In an announcement that is sending shockwaves through Republican power centers, the Supreme Court says it will take up a gerrymandering case that could upend one of their key strategies to winning legislative seats.
A federal court ruled in 2011 that Wisconsin districts were illegally drawn along partisan lines, helping Republicans win 60% of legislative seats despite garnering just 48.6% of votes. Today, the Court agreed to hear the appeal in the upcoming session, which NPR reports, opens the door for the Court to “formally determine a metric on what constitutes unlawful gerrymandering.”
While racially motivated redistricting is unconstitutional, gerrymandering for political gain is currently permitted due to a 2004 decision that left the door open to revisit the issue should “workable standards” be developed in the future. The plaintiffs in the case of Gill v. Whitford argue that they have identified the necessary standards
The proposed metric focuses on “wasted votes.” In a wasted votes situation, a Democrat in a strangely drawn district would win in a landslide, while those in surrounding districts suffer narrow defeats. The plaintiffs contend that such a scenario points to an intent to waste Democrats’ votes in a district they would win without them, preventing equal representation.

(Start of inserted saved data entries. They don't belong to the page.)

compound  space group  system  theory  remark  calculated electronic band gap [eV]  lab value
monoclinic Ag₃Pt₄Mn₂Fe₃  P2/m, No. 10  -  HSE06 hybrid DFT  -  0.0  -
tetragonal InPd₆V  P4/mmm, No. 123  at 5 GPa  WC  -  0.0  -
tetragonal ordered Zr₀.₅Ti₀.₅O₂  I4̄m2, No. 119  -  HSE06 hybrid DFT  -  3.8  Zr0.5Ti0.5O2 (alloy, Pbcn): band gap = 3.65 eV (diffuse reflectance at room temperature)
tetragonal ZnBaSb₂  P4/nmm, No. 129  +1.6% biaxial strain parallel to (001)  HSE12s  -  0.0  -
monoclinic V₃Si₄Ge₂  C2, No. 5  -  rSCAN  -  0.0  -
high tridymite (SiO₂)  -  +2.25% [112̄0]/[0001] shear strain  HSE06 hybrid DFT  -  7.2  unstrained SiO2 (phase not stated): band gap = 9.0 eV (300 K)
cubic Si₃N₄  -  [110] axis strained uniaxially by +1.6%  HSE06 hybrid DFT  -  4.5  unstrained Si3N4 (γ, spinel, Fd-3m): band gap = 5.05 eV (direct)
Hf4Fe3Co  P4/mmm  -  HSE12s  -  0.0  -
CaRuO4  I41/a  -  HSE06 hybrid DFT  not the ground state  1.7  -
orthorhombic Al₂SnCo  Cmcm, No. 63  at the lattice parameters of CoGaAl₂  HSE03  -  0.0  -
Mg2CdY3Cu3  Amm2  -0.75% biaxial strain in the (001) plane  HISS  -  0.0  -
pyrochlore Lu2V2O7  Fd-3m  spins ferromagnetic  vdW-DF  -  0.0  -
tetragonal Ni₁₂Fe₃Mn  P4/mmm, No. 123  +1% strain along the [110] axis, no transverse cell relaxation  HSE06 hybrid DFT  -  0.0  -
orthorhombic MoMg₂O₅  Cmcm, No. 63  at 5 GPa  GLLB-SC  -  3.3  -
A15 SnNb₃  -  +2.4% strain along the [001] axis, no transverse cell relaxation  HSE06 hybrid DFT  -  0.0  unstrained SnNb3 (A15, Pm-3n): band gap = 0 eV (a metal, no gap)
tetragonal TaZnAgO₄  I4̄, No. 82  -  DFT (PBEsol)  -  1.7  -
DFT results

Calculations on LiMg₂Tl (space group #225) with the RPA on formation and cohesion (on PBEsol's orbitals) yield a formation energy by the RPA of -0.12 eV per atom and a cohesive energy by the RPA of 1.71 eV per atom.

Calculations on TiTcSi (space group #189) with the RPA on formation and cohesion (on PBEsol's orbitals) (remark: from hcp Ti) yield a formation energy by the RPA of -0.82 eV per atom.

With the RPA on formation and cohesion (on PBEsol's orbitals), we obtain for Mg3CrN4 (space group Pmn21) a formation energy by the RPA of -0.73 eV per atom and a cohesive energy by the RPA of 4.12 eV per atom.

Calculations on L10 TiGa (space group P4/mmm) with the RPA on formation and cohesion (on PBEsol's orbitals) (remark: from hcp Ti) yield a formation energy by the RPA of -0.51 eV per atom.

Calculations on MgRu2Sb (space group Fm-3m) with the RPA on formation and cohesion (on PBEsol's orbitals) yield a formation energy by the RPA of -0.25 eV per atom and a cohesive energy by the RPA of 4.51 eV per atom.

Calculations on Li₂CaPb (space group #225) with the RPA on formation and cohesion (on PBEsol's orbitals) yield a formation energy by the RPA of -0.46 eV per atom and a cohesive energy by the RPA of 2.27 eV per atom.

Calculations on LiSrP (space group #194) with the RPA on formation and cohesion (on PBEsol's orbitals) yield a formation energy by the RPA of -1.12 eV per atom and a cohesive energy by the RPA of 3.23 eV per atom.

Calculations on BaAl2Ge2 (space group P-3m1) with the RPA on formation and cohesion (on PBEsol's orbitals) yield a formation energy by the RPA of -0.47 eV per atom and a cohesive energy by the RPA of 3.57 eV per atom.

Calculations on SrPtIn₄ (space group #63) with the RPA on formation and cohesion (on PBEsol's orbitals) (remark: from fcc In) yield a formation energy by the RPA of -0.54 eV per atom.

Calculations on LiPt7 (space group Fm-3m) with the RPA on formation and cohesion (on PBEsol's orbitals) yield a formation energy by the RPA of -0.24 eV per atom.

Calculations on YNi₂Ge₂ (space group #139) with the RPA on formation and cohesion (on PBEsol's orbitals) yield a formation energy by the RPA of -0.71 eV per atom.

Calculations on LaPdAs (space group #194) with the RPA on formation and cohesion (on PBEsol's orbitals) yield a formation energy by the RPA of -1.31 eV per atom.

The timing of the 2010 tea party insurgency presented an opportunity for Republicans to rig district lines in their favor because they controlled the majority of state legislatures immediately following a census and therefore determined redistricting. Numerous Republican redistricting plans have been overturned for their racist motives, but political gerrymandering has allowed Republicans to maintain control of both state legislatures and the U.S. House, where in 2012, Republicans won a 49-seat majority despite losing to Democrats in the nationwide count by more than 1.2 million votes.
Republicans designed the districts using methods called “cracking and packing.” Cracking dilutes Democratic Party support by splitting the votes among neighboring districts where it can have no effect, and packing concentrates Democrats into a single district, which will be sacrificed by the Republicans in order to win multiple seats surrounding it.
After Senate Majority Leader Mitch McConnell (R-KY) succeeded in stealing President Obama’s Supreme Court pick and delivered President Trump the opportunity to seat right wing ideologue Justice Neil Gorsuch, many progressives get squeamish at the thought of important issues decided by this Court. Here, however, Democrats have reason for hope.
In the 2004 decision allowing partisan gerrymandering, it was Justice Anthony Kennedy who left the door open to further consideration. Should the “wasted vote” metric meet his approval, we could see him break with his more conservative colleagues as he has been occasionally wont to do. Chief Justice Roberts, who surprised observers by joining current Justices Ruth Bader Ginsburg, Stephen Breyer, Sonia Sotomayor, and Elena Kagan to uphold Obamacare in 2012, arrived on the Court in 2005 and could be a wildcard in the case.
While the decision of the Supreme Court decision is very much up-in-the-air, this at the very least opens up the potential to make our elections significantly more just. After all, our republic is intended to be a nation in which the voters determine our elected officials, and for decades, Republicans have contrived to build a system whereby Republican politicians choose the voters.
In their next session, the Supreme Court has the chance to correct this tremendous injustice and in so doing, release Republicans’ devious vice grip on power.